Some folks have asked me about some of the marks I make and what brushes make those marks. I use all sorts of brushes and have shared quite a bit about that in previous articles I’ve posted here on Muddy Colors. For this post, I put together a couple quick videos to show how I’ve modified a few of my brushes. I cut them with scissors. You can do this with any brush and any scissors. It doesn’t have to be fancy. I tend to favor a more raw, organic or natural look and feel to the marks they can produce, so I opt for shaping them with that in mind. Hope you enjoy watching!
DIY Modified Brushes for Painting and Mark-Making
This video shows how I cut a few of my brushes and how the various marks that are made with them appear. Then I make a few looser marks, moving the brush in different directions using various amounts of pressure and tilt/turn. The last few marks were made on yupo paper, and you can see how the water stays on the surface longer and doesn’t absorb as fast as it does on the sketch paper I used earlier in the video. Using various types of surfaces allows for some really wonderful different sorts of marks as well. See video below for a quicksketch ink wash using one of these brushes.

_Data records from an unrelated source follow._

Calculated properties

DFT (r2SCAN) run on FeNi2AuN (space group P4/mmm) finished: plasma frequency = 3.17 eV, rms Fermi velocity = 2.79 ×10⁵ m/s, resistivity times mean free path = 14.8 ×10⁻¹⁶ Ω m², lowest plasma frequency = 2.52 eV, highest plasma frequency = 3.45 eV, resistivity times mean free path along best axis = 12.6 ×10⁻¹⁶ Ω m²
DFT (r2SCAN) run on ZrTi2Mn9 (space group C2/m) finished: plasma frequency = 1.24 eV, rms Fermi velocity = 1.19 ×10⁵ m/s, resistivity times mean free path = 41.8 ×10⁻¹⁶ Ω m², lowest plasma frequency = 1.00 eV, highest plasma frequency = 1.38 eV, resistivity times mean free path along best axis = 32.6 ×10⁻¹⁶ Ω m²
DFT (r2SCAN) run on Y4CPSe2 (space group P2/m) finished: plasma frequency = 3.62 eV, rms Fermi velocity = 6.91 ×10⁵ m/s, resistivity times mean free path = 26.5 ×10⁻¹⁶ Ω m², lowest plasma frequency = 3.24 eV, highest plasma frequency = 3.87 eV, resistivity times mean free path along best axis = 24.4 ×10⁻¹⁶ Ω m²
r2SCAN+rVV10 run on Ba3ZnIn (space group Cmcm) finished: plasma frequency = 2.60 eV, rms Fermi velocity = 4.21 ×10⁵ m/s, resistivity times mean free path = 32.1 ×10⁻¹⁶ Ω m², lowest plasma frequency = 1.40 eV, highest plasma frequency = 3.03 eV, resistivity times mean free path along best axis = 23.0 ×10⁻¹⁶ Ω m²
DFT (r2SCAN) run on MnNi2 (space group C2/m) finished: plasma frequency = 5.27 eV, rms Fermi velocity = 5.14 ×10⁵ m/s, resistivity times mean free path = 11.0 ×10⁻¹⁶ Ω m², lowest plasma frequency = 5.01 eV, highest plasma frequency = 5.42 eV, resistivity times mean free path along best axis = 9.92 ×10⁻¹⁶ Ω m²
DFT (r2SCAN) run on Ti3MoPd (space group Cmcm) finished: plasma frequency = 3.20 eV, rms Fermi velocity = 2.93 ×10⁵ m/s, resistivity times mean free path = 15.0 ×10⁻¹⁶ Ω m², lowest plasma frequency = 1.99 eV, highest plasma frequency = 3.74 eV, resistivity times mean free path along best axis = 11.3 ×10⁻¹⁶ Ω m²
DFT (r2SCAN) run on Sc3Ru3As2P (space group P-62m) finished: plasma frequency = 3.96 eV, rms Fermi velocity = 5.63 ×10⁵ m/s, resistivity times mean free path = 18.4 ×10⁻¹⁶ Ω m², lowest plasma frequency = 1.33 eV, highest plasma frequency = 6.59 eV, resistivity times mean free path along best axis = 6.84 ×10⁻¹⁶ Ω m²
DFT (r2SCAN) run on MgNi2Zn (space group I4/mmm) finished: plasma frequency = 6.06 eV, rms Fermi velocity = 8.07 ×10⁵ m/s, resistivity times mean free path = 11.0 ×10⁻¹⁶ Ω m², lowest plasma frequency = 5.09 eV, highest plasma frequency = 7.64 eV, resistivity times mean free path along best axis = 6.75 ×10⁻¹⁶ Ω m²
DFT (r2SCAN) run on ZrAuSn2 (space group P4/nmm) finished: plasma frequency = 4.14 eV, rms Fermi velocity = 5.66 ×10⁵ m/s, resistivity times mean free path = 17.1 ×10⁻¹⁶ Ω m², lowest plasma frequency = 3.63 eV, highest plasma frequency = 4.37 eV, resistivity times mean free path along best axis = 15.5 ×10⁻¹⁶ Ω m²
DFT (r2SCAN) run on TaNiSi (space group Pnma) finished: plasma frequency = 2.68 eV, rms Fermi velocity = 2.62 ×10⁵ m/s, resistivity times mean free path = 19.0 ×10⁻¹⁶ Ω m², lowest plasma frequency = 2.24 eV, highest plasma frequency = 3.18 eV, resistivity times mean free path along best axis = 13.1 ×10⁻¹⁶ Ω m²
DFT (r2SCAN) run on LaRh2PdGa4 (space group R-3m) finished: plasma frequency = 4.57 eV, rms Fermi velocity = 5.68 ×10⁵ m/s, resistivity times mean free path = 14.8 ×10⁻¹⁶ Ω m², lowest plasma frequency = 2.74 eV, highest plasma frequency = 5.25 eV, resistivity times mean free path along best axis = 11.9 ×10⁻¹⁶ Ω m²
r2SCAN+U+rVV10 run on CsRb2Cu2Cl6 (space group C2/m) finished: plasma frequency = 0.77 eV, rms Fermi velocity = 1.15 ×10⁵ m/s, resistivity times mean free path = 101 ×10⁻¹⁶ Ω m², lowest plasma frequency = 0.06 eV, highest plasma frequency = 1.33 eV, resistivity times mean free path along best axis = 34.1 ×10⁻¹⁶ Ω m²
DFT (r2SCAN) run on Sc2Al (space group I4/mmm) finished: plasma frequency = 3.53 eV, rms Fermi velocity = 3.28 ×10⁵ m/s, resistivity times mean free path = 14.1 ×10⁻¹⁶ Ω m², lowest plasma frequency = 3.20 eV, highest plasma frequency = 3.68 eV, resistivity times mean free path along best axis = 13.2 ×10⁻¹⁶ Ω m²
r2SCAN+rVV10 run on CsPdSe (space group C2/m) finished: plasma frequency = 2.90 eV, rms Fermi velocity = 6.44 ×10⁵ m/s, resistivity times mean free path = 38.8 ×10⁻¹⁶ Ω m², lowest plasma frequency = 0.19 eV, highest plasma frequency = 4.84 eV, resistivity times mean free path along best axis = 14.2 ×10⁻¹⁶ Ω m²
DFT (r2SCAN) run on MgZrZnGa (space group Pmmm) finished: plasma frequency = 4.65 eV, rms Fermi velocity = 6.49 ×10⁵ m/s, resistivity times mean free path = 16.1 ×10⁻¹⁶ Ω m², lowest plasma frequency = 4.11 eV, highest plasma frequency = 5.11 eV, resistivity times mean free path along best axis = 13.7 ×10⁻¹⁶ Ω m²
DFT (r2SCAN) run on Ba3Zn2In (space group P4/mmm) finished: plasma frequency = 4.00 eV, rms Fermi velocity = 5.64 ×10⁵ m/s, resistivity times mean free path = 18.2 ×10⁻¹⁶ Ω m², lowest plasma frequency = 3.63 eV, highest plasma frequency = 4.17 eV, resistivity times mean free path along best axis = 16.2 ×10⁻¹⁶ Ω m²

All sorts of brushes, bristle and sable
Ink Wash QuickSketch in my Sketchbook
This shows a quick sketch I painted using ink and a few different small brushes. One of the brushes used is a modified brush that I had cut with scissors (as in the first video) to create a different sort of loose corrugated mark. The other brushes used in this video are are Royal and Langnickel zen series sables.
Sketchbook (sketch paper)
There are some brushes you can get that are premade with this sort of look and feel. They’re usually called Grainers or Grain Stripers, and are made my several different brands.
The marks I make with these modified brushes are similar to the marks I make with the silicone rakes/combs/grain striping tools I use for pick-out. I’ve shared a bit about the silicone pick-out tools in previous articles here on Muddy Colors. You can see a couple of those articles by clicking here and here. I will post more videos in the future with some of those tools as well.
Hope you found this helpful and fun. Happy painting and enjoy the exploration!